Thursday, February 23, 2012

Heart of Darkness - Joseph Conrad

Heart of Darkness retells the story of Marlow's job as an ivory transporter down the Congo. Through his journey, Marlow develops an intense interest in investigating Kurtz, an ivory-procurement agent, and Marlow is shocked upon seeing what the European traders have done to the natives.

Marlow begins telling the story of his adventures through the Congo to some of his shipmates one night out at sea while the sun slowly sets and the story envelopes them. Marlow was looking for adventure, looking for the exotic and when he finally was given charge of a ship he began his trek into a foreign land.

On his way to the camp he is struck by a chain gang of skeletal shadows, the humanity stripped from them, they toiled up the hill ahead of Marlow looking as if each one was close to taking his last step...Marlow is horrified by the inhumanity of this strange country where men are regulated to little more than animals based on the color of their skin.

When he finally gets to the camp he finds his ship is in disrepair and he spends months waiting for parts and trying to rig his ship back together as best as possible, meanwhile the bureaucracy is exposed as a virtually inefficient mercenary enterprise.
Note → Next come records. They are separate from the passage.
DFT results

triclinic copper(II) chromate in P$\bar{1}$, No. 2 by Boltzmann equation in r2SCAN+U (remark: without scattering by spins) => r2SCAN+U Boltzmann-transport phonon thermal conductivity anisotropy factor (highest/lowest direction) at T = 300 K 3.86, κ$_{lat}$ along the lowest-conductivity axis (T = 300 K, BTE, r²SCAN+U) 1.74 W m-1 K-1, orientation-averaged phonon thermal conductivity at T = 300 K from r²SCAN+U Boltzmann transport calculations 4.43 W m-1 K-1, orientationally averaged lattice contribution to the thermal conductivity for a crystallite size of 50 nm at 300 K (DFT+U, r2SCAN functional) 2.9 W m-1 K-1
VO in Pmmn by Boltzmann equation in r2SCAN+U (remark: without scattering by spins) => r2SCAN+U Boltzmann-transport phonon thermal conductivity anisotropy factor (highest/lowest direction) at T = 300 K 1.32, r2SCAN+U phonon thermal conductivity at 300 K in the direction of poorest heat conduction 55.6 W m-1 K-1, orientation-averaged phonon thermal conductivity at T = 300 K from r²SCAN+U Boltzmann transport calculations 63.84 W m-1 K-1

| crystal | space group | functional | result | experimental value |
|---|---|---|---|---|
| KICl2 | Pnma | HSE06 | calculated smallest direct gap 3.38 eV | - |
| rock-salt CdSe | - | r2SCANh | calculated smallest direct gap 2.06 eV; calculated SOC-corrected band gap 0.46 eV; D_calc 6.95 g/cm³; E_compound − E_competing phases 113 meV per atom | CdSe (hexagonal, P63mc): band gap 1.7 eV, density 5.655 g/cm³ (single crystal, 298 K); CdSe (phase not stated): band gap 1.74 eV (bulk, direct) |
| (NH4)3PbBiGe2Te4F4 | R3m | HSE06 | calculated smallest direct gap 1.36 eV | - |
| copper platinum titanium oxide CuPt2TiO7 | P-1 | HSE06 | calculated smallest direct gap 2.53 eV; D_calc 8.65 g/cm³; E_compound − E_competing phases 47 meV per atom | - |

First-principles data

clean (0001) facet of Ru, reaction WCl5 → WCl3* + Cl* + Cl* (in which further bonds part too), A = 1.01 nm², P = 10 Pa / transition-state theory on rev-vdW-DF2//r²SCAN+rVV10 (remark: this method missed its lab check on sticking probabilities; other bonds change too) / log10 of the site-normalized net reaction rate in s⁻¹ at 150 °C, with competing channels neglected 4.1 / log10 of the site-normalized net reaction rate in s⁻¹ at 250 °C, with competing channels neglected 4.1 / log10 of the site-normalized net reaction rate in s⁻¹ at 350 °C, with competing channels neglected 4.0 / log10 of the site-normalized net reaction rate in s⁻¹ at 450 °C, with competing channels neglected 4.0
clean (110) facet of Mo, reaction Ta(NMe2)5 → TaC8H23N4* + C2H6N* + H* (in which further bonds part too; Ta(NMe2)5 = pentakis(dimethylamido)tantalum), A = 1.12 nm², P = 10 Pa / transition-state theory on rev-vdW-DF2//r²SCAN+rVV10 (remark: this method missed its lab check on sticking probabilities; a lower path may exist; other bonds change too; the adsorbed molecule has a nearly broken bond) / log10 of the site-normalized net reaction rate in s⁻¹ at 150 °C, with competing channels neglected 4.1 / log10 of the site-normalized net reaction rate in s⁻¹ at 250 °C, with competing channels neglected 4.1 / log10 of the site-normalized net reaction rate in s⁻¹ at 350 °C, with competing channels neglected 4.0 / log10 of the site-normalized net reaction rate in s⁻¹ at 450 °C, with competing channels neglected 4.0
bare Pt(111), reaction RuCpEt(CO)2 → Ru(C5H5)(CO)2* + Et* (RuCpEt(CO)2 = dicarbonyl(cyclopentadienyl)(ethyl)ruthenium), 1.07 nm² cell, gas at 10 Pa / transition-state theory on rev-vdW-DF2//r²SCAN+rVV10 (remark: this method missed its lab check on sticking probabilities; a lower path may exist; its electronic state is in doubt; with estimated vibrations) / log10 of the site-normalized net reaction rate in s⁻¹ at 150 °C, with competing channels neglected 1.9 / log10 of the site-normalized net reaction rate in s⁻¹ at 250 °C, with competing channels neglected 3.8 / log10 of the site-normalized net reaction rate in s⁻¹ at 350 °C, with competing channels neglected 4.1 / log10 of the site-normalized net reaction rate in s⁻¹ at 450 °C, with competing channels neglected 4.1
amorphous SiO2 with 4.1 OH per nm², reaction Ru(C6H6)(chd) → Ru(C6H6)* + chd (Ru(C6H6)(chd) = (benzene)(1,3-cyclohexadiene)ruthenium) at a full inhibitor layer of bis(dimethylamino)dimethylsilane (bound by SiMe2(NMe2)2 + H* → SiC4H12N* + C2H7N; 2.1 per nm²), less one molecule per cell,, 1.45 nm² cell, gas at 10 Pa / transition-state theory on HSE06-D3(BJ)//r²SCAN+rVV10 (remark: not checked against measurements; from a constrained structure, not a true saddle; one patch of a glass that a learned potential made; other bonds change too; the constraint may raise the top; the reference layer relaxed to a lower form; the slab has a lower form; the true top may be higher; with estimated vibrations) / log10 of the site-normalized net reaction rate in s⁻¹ at 150 °C, with competing channels neglected -34.5 / log10 of the site-normalized net reaction rate in s⁻¹ at 250 °C, with competing channels neglected -28.2 / log10 of the site-normalized net reaction rate in s⁻¹ at 350 °C, with competing channels neglected -23.8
First-principles data

ordered Sn0.25Ge0.75 (P-4m2, no. 115), uniaxial strain ε = +2% along [110]
functional: LDA
calculated band-gap energy: 0.00 eV

SbBP2 (P-3m1, no. 164), at the lattice parameters of AlBP2
functional: PBE+D3(BJ)
density of states N(E) averaged over approximately EF ± 0.2 eV: 0.310 states/eV per atom

LaYTi2O6 (P3m1, no. 156), at the lattice parameters of LaYSc2O6
functional: PBEsol
avg. NN distance rNN: 2.165 Å
average Ti-site bond length (4 nearest neighbors): 2.084 Å

Pb2ZrTiO6 (R3m, no. 160), -3% [0001] uniaxial strain, lateral dimensions fixed
functional: PBEsol
avg. NN distance rNN: 2.057 Å
shortest Pb–neighbor distance in the first coordination shell: 2.464 Å
maximum distance from Pb to its first-shell neighbors: 2.510 Å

DFT results

rev-vdW-DF2 predicts that cyclo[C(CH3)(SiH2)CHCHCHCH] adsorbed on Si-terminated PtSi(011) (axes b < a < c) has a shortest bond from adsorbate Si to surface Pt of 2.42 Å, a shortest bond from adsorbate C to surface Si of 1.96 Å, a longest C-C bond length within the adsorbate of 1.57 Å, a C-Si bond length within the adsorbate of 1.90 Å and a Si-H bond length within the adsorbate of 1.50 Å.

RPBE predicts that SiH4(ads) on clean Pt(111) (coverage 0.94 per nm², reacted: split into SiH (on Pt) and 3 × H (on Pt), 3 Si-H bonds opened) has a shortest bond from adsorbate Si to surface Pt of 2.29 Å.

We ran LAK on r2SCAN geometries on an O atom (bonded to 1 In and 2 Ga; 3.32 Å from the defect) at interstitial H (charge -1; as a hydroxyl; nearest metals In at 2.6 Å, In at 2.8 Å, Ga at 2.9 Å, Ga at 3.0 Å and Ga at 3.4 Å) in amorphous In-Ga oxide (In:Ga = 1:2) (remark: such values missed their lab check; a learned potential made the glass; metals trap two of the electrons, and in HSE06 such forms are almost never as stable as charge +1) and found that its ¹⁷O NMR quadrupolar coupling parameter C_Q is 5.11 MHz.
We ran r2SCAN meta-GGA on an O atom (bonded to 4 In; 3.51 Å from the defect) at interstitial H (charge -1; as a hydroxyl; nearest metals In at 2.6 Å, Ga at 2.6 Å, In at 2.8 Å, In at 2.8 Å and In at 3.1 Å) in amorphous InGaO_x (In/Ga = 3/1) (remark: such values missed their lab check; a learned potential made the glass; it may ionize in a larger cell; metals trap two of the electrons, and in HSE06 such forms are almost never as stable as charge +1; includes a lasting rearrangement of the glass) and found that its ¹⁷O NMR quadrupolar coupling parameter C_Q is 1.84 MHz and its electric field gradient asymmetry parameter is 0.78.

formula  space group  system  expt.  functional  volume [Å³ per atom]
uranium diarsenide (UAs2)  Pnma  +1.2% equibiaxial strain in (100)  unstrained UAs2 (P4/nmm): volume = 21.15 Å³/atom (diffraction)  DFT-PBEsol  20.8
Ruddlesden-Popper Ba2ZrO4  I4/mmm  -  volume = 17.16 Å³/atom (diffraction)  PET-OMAD-S (machine-learned potential)  16.6
Zn3S2Se  P63mc  at a pressure of 8 GPa  -  SevenNet-l3i5 (machine-learned potential)  19.4
A15 V3Ge  -  -  volume = 13.55 Å³/atom (diffraction)  DFT-PBEsol  13.0
CuGaTeS  Cc  -1% equibiaxial strain in (001)  -  DFT-PBEsol  22.0
Hf3Fe4Al  R-3m  -  -  DFT-PBEsol  13.9
germania (GeO2)  P63/mmc  -  GeO2 (P42/mnm): volume = 9.20 Å³/atom (diffraction)  MACE-MPA-0+D3(BJ) (machine-learned potential)  21.2
AgFe2SbTe4  Aem2  -  -  SevenNet-0 (machine-learned potential)  31.3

CsRbOsO₄ (I4̄) by hybrid DFT (HSE06) -> energy of formation -1.28 eV per atom
NbPtSi (Pnma) by hybrid DFT (HSE06) (remark: doubtful: it includes the strain energy of another functional's geometry) -> energy of formation -0.96 eV per atom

He leaves as quickly as he can and begins the dangerous trek to find Kurts, who at this point he has begun to deify. He has imaginary conversations with Kurts and defends his name when slighted...only to reach Kurts camp and find yet another dissolution waiting for him. Kurts is nothing more than a psychotic, mercenary, megalomaniac. Capable of the kind of cruelty that had become commonplace in the Congo and justified by the search for ivory.

Kurts is unwell and dies on the ship, his last moments are ones filled with the horror of the immense cruelty he had inflicted on the natives he came into contact with the the utter darkness and depravity of the Congo.

He cried in a whisper at some image, at some vision—he cried out twice, a cry that was no more than a breath—"The horror! The horror!"